Compensation of Finders In The Sale Of California Securities

Compensation Practice

The “finders” exemption, went into effect on January 1, 2016 at Corporations Code Section 25206.1.     Finders who satisfy the requirements of the exemption can now receive transaction-based compensation on the sale of a security in California. The exemption is available to individuals (not otherwise registered as a broker-dealer or agent) who meet the definition of a “finder” as set forth in §25206.1(a) and who comply with the disclosures and record keeping requirements of the exemption, including filing an annual Statement of Information with the Commissioner on the form prescribed in rules CCR §260.211.4 and §260.211.5.

Any of the following acts, whether inadvertent or otherwise, render a finder ineligible for the exemption: (1) failing to file a renewal Statement of Information or pay the renewal fee before the filing due date; (2) failing to comply with any of the conditions in §25206.1(a); (3) performing any of the acts or satisfying any of the circumstances described in §25212 of the Corporations Code or Rule 506(d) of Regulation D; (4) failing to obtain any written agreement or make any disclosures required under §25206.1(e); (5) failing to disclose on the renewal Statement whether transaction-based compensation has been received; and (6) failing to maintain the records required under §25206.1(f).

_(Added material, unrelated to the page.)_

Calculated properties

With r²SCAN, we obtain for CsNa2Cl3·2H2O (#15) a shear modulus of 10.7 GPa, a tensile modulus of 27.4 GPa, a ν of 0.28, a ρ_calc of 2.55 g/cm3, a bulk modulus −V(∂P/∂V) of 20.6 GPa and an elastic anisotropy index Aᵁ of 0.49. Calculations on LaAl (Pbcm) with r²SCAN yield a shear modulus of 34.8 GPa, a tensile modulus of 86.1 GPa, a ν of 0.24, a ρ_calc of 5.16 g/cm3, a bulk modulus −V(∂P/∂V) of 54.3 GPa and an elastic anisotropy index Aᵁ of 0.12. When LaAl (Cmcm) is measured, the density is 5.145 g/cm³ (X-ray density). Calculations on Mn8TiZr3 (#156) with r²SCAN yield a shear modulus of 81.0 GPa, a tensile modulus of 184 GPa, a ν of 0.14, a ρ_calc of 6.56 g/cm3, a bulk modulus −V(∂P/∂V) of 84.1 GPa and an elastic anisotropy index Aᵁ of 0.01. Calculations on FeRh3 (#139) with r²SCAN yield a shear modulus of 119 GPa, a tensile modulus of 307 GPa, a ν of 0.29, a ρ_calc of 11.2 g/cm3, a bulk modulus −V(∂P/∂V) of 242 GPa and an elastic anisotropy index Aᵁ of 0.82. Calculations on MgSc3Zn8 (#156) with r²SCAN yield a shear modulus of 57.3 GPa, a tensile modulus of 141 GPa, a ν of 0.23, a ρ_calc of 5.76 g/cm3, a bulk modulus −V(∂P/∂V) of 87.7 GPa and an elastic anisotropy index Aᵁ of 0.10. Calculations on Si4Ta3Zr2 (#14) with r²SCAN yield a shear modulus of 122 GPa, a tensile modulus of 302 GPa, a ν of 0.23, a ρ_calc of 9.36 g/cm3, a bulk modulus −V(∂P/∂V) of 189 GPa and an elastic anisotropy index Aᵁ of 0.07. Calculations on Ag6MgY5 (#71) with r²SCAN yield a shear modulus of 25.3 GPa, a tensile modulus of 67.4 GPa, a ν of 0.33, a ρ_calc of 6.72 g/cm3, a bulk modulus −V(∂P/∂V) of 67.7 GPa and an elastic anisotropy index Aᵁ of 0.23. Calculations on alpha-B6O with r²SCAN yield a shear modulus of 220 GPa, a tensile modulus of 504 GPa, a ν of 0.15, a ρ_calc of 2.62 g/cm3, a bulk modulus −V(∂P/∂V) of 234 GPa and an elastic anisotropy index Aᵁ of 0.20. When it is measured, the shear modulus is 207 GPa (polycrystal, 99% dense, pulse-echo ultrasound), the Young's modulus is 484 GPa (polycrystal, 99% dense, pulse-echo ultrasound), the density is 2.64 g/cm³ (B4C type, powder) and the bulk modulus is 181 GPa. With r²SCAN, we obtain for Bi2ClGdO4 (#123) a shear modulus of 38.3 GPa, a tensile modulus of 98.4 GPa, a ν of 0.28, a ρ_calc of 8.23 g/cm3, a bulk modulus −V(∂P/∂V) of 68.3 GPa and an elastic anisotropy index Aᵁ of 2.1. Calculations on alpha-Cu2O7P2 with r²SCAN yield a shear modulus of 48.6 GPa, a tensile modulus of 124 GPa, a ν of 0.28, a ρ_calc of 4.06 g/cm3, a bulk modulus −V(∂P/∂V) of 68.7 GPa and an elastic anisotropy index Aᵁ of 3.5. As measured, it has a density of 4.15 g/cm³. With r²SCAN, we obtain for AgSr (#63) a shear modulus of 14.6 GPa, a tensile modulus of 37.7 GPa, a ν of 0.29, a ρ_calc of 5.13 g/cm3, a bulk modulus −V(∂P/∂V) of 30.0 GPa and an elastic anisotropy index Aᵁ of 0.28. When AgSr (orthorhombic, Pnma) is measured, the density is 5.13 g/cm³ (X-ray diffraction). Calculations on Sc6Ir5Zn (Immm) with r²SCAN yield a shear modulus of 68.1 GPa, a tensile modulus of 179 GPa, a ν of 0.31, a ρ_calc of 10.7 g/cm3, a bulk modulus −V(∂P/∂V) of 160 GPa and an elastic anisotropy index Aᵁ of 0.32. With r²SCAN, we obtain for Ba4IrSr5 (#139) a shear modulus of 7.1 GPa, a tensile modulus of 17.6 GPa, a ν of 0.24, a ρ_calc of 3.60 g/cm3, a bulk modulus −V(∂P/∂V) of 11.0 GPa and an elastic anisotropy index Aᵁ of 0.57. With r²SCAN, we obtain for Ba4SrInAl5 (P-6m2) a shear modulus of 16.7 GPa, a tensile modulus of 42.0 GPa, a ν of 0.26, a ρ_calc of 4.15 g/cm3, a bulk modulus −V(∂P/∂V) of 28.3 GPa and an elastic anisotropy index Aᵁ of 0.30. Calculations on K2NiF4-type Ca2O4Si with r²SCAN yield a shear modulus of 112 GPa, a tensile modulus of 276 GPa, a ν of 0.23, a ρ_calc of 3.86 g/cm3, a bulk modulus −V(∂P/∂V) of 172 GPa and an elastic anisotropy index Aᵁ of 0.16. In experiments on Ca2O4Si (P21/c), the bulk modulus is 103 GPa (powder). In experiments on Ca2O4Si (phase not stated), the Young's modulus is 140 GPa. In experiments on Ca2O4Si (β (larnite), P21/c), the density is 3.31 g/cm³ (X-ray density). Calculations on Ag2BiPd (#216) with r²SCAN yield a shear modulus of 13.2 GPa, a tensile modulus of 37.9 GPa, a ν of 0.44, a ρ_calc of 11.4 g/cm3, a bulk modulus −V(∂P/∂V) of 99.1 GPa and an elastic anisotropy index Aᵁ of 26.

Although this exemption provides individuals who provide finder services in California with the ability to earn a percentage of the transaction in accordance with an agreement, there are limitations to the definition including:

  1. The exemption is available only to natural persons in connection with transactions with an aggregate purchase price of $15 million or less and involving solely accredited investors.
  2. Other than the ability to receive transaction-based compensation, the exemption does not broaden the scope of activities permitted; such as participating in negotiations, taking custody of investor funds, conducting due diligence and issuer disclosures.
  3. The finder must obtain the  written consent of each person introduced or referred by the finder to an issuer, in a signed written agreement disclosing the type and amount of compensation payable to the finder and certain other disclosures as set forth in §25206.1(e), and (ii) maintaining books and records in accordance with §25206.1(f) and rule 260.211.7.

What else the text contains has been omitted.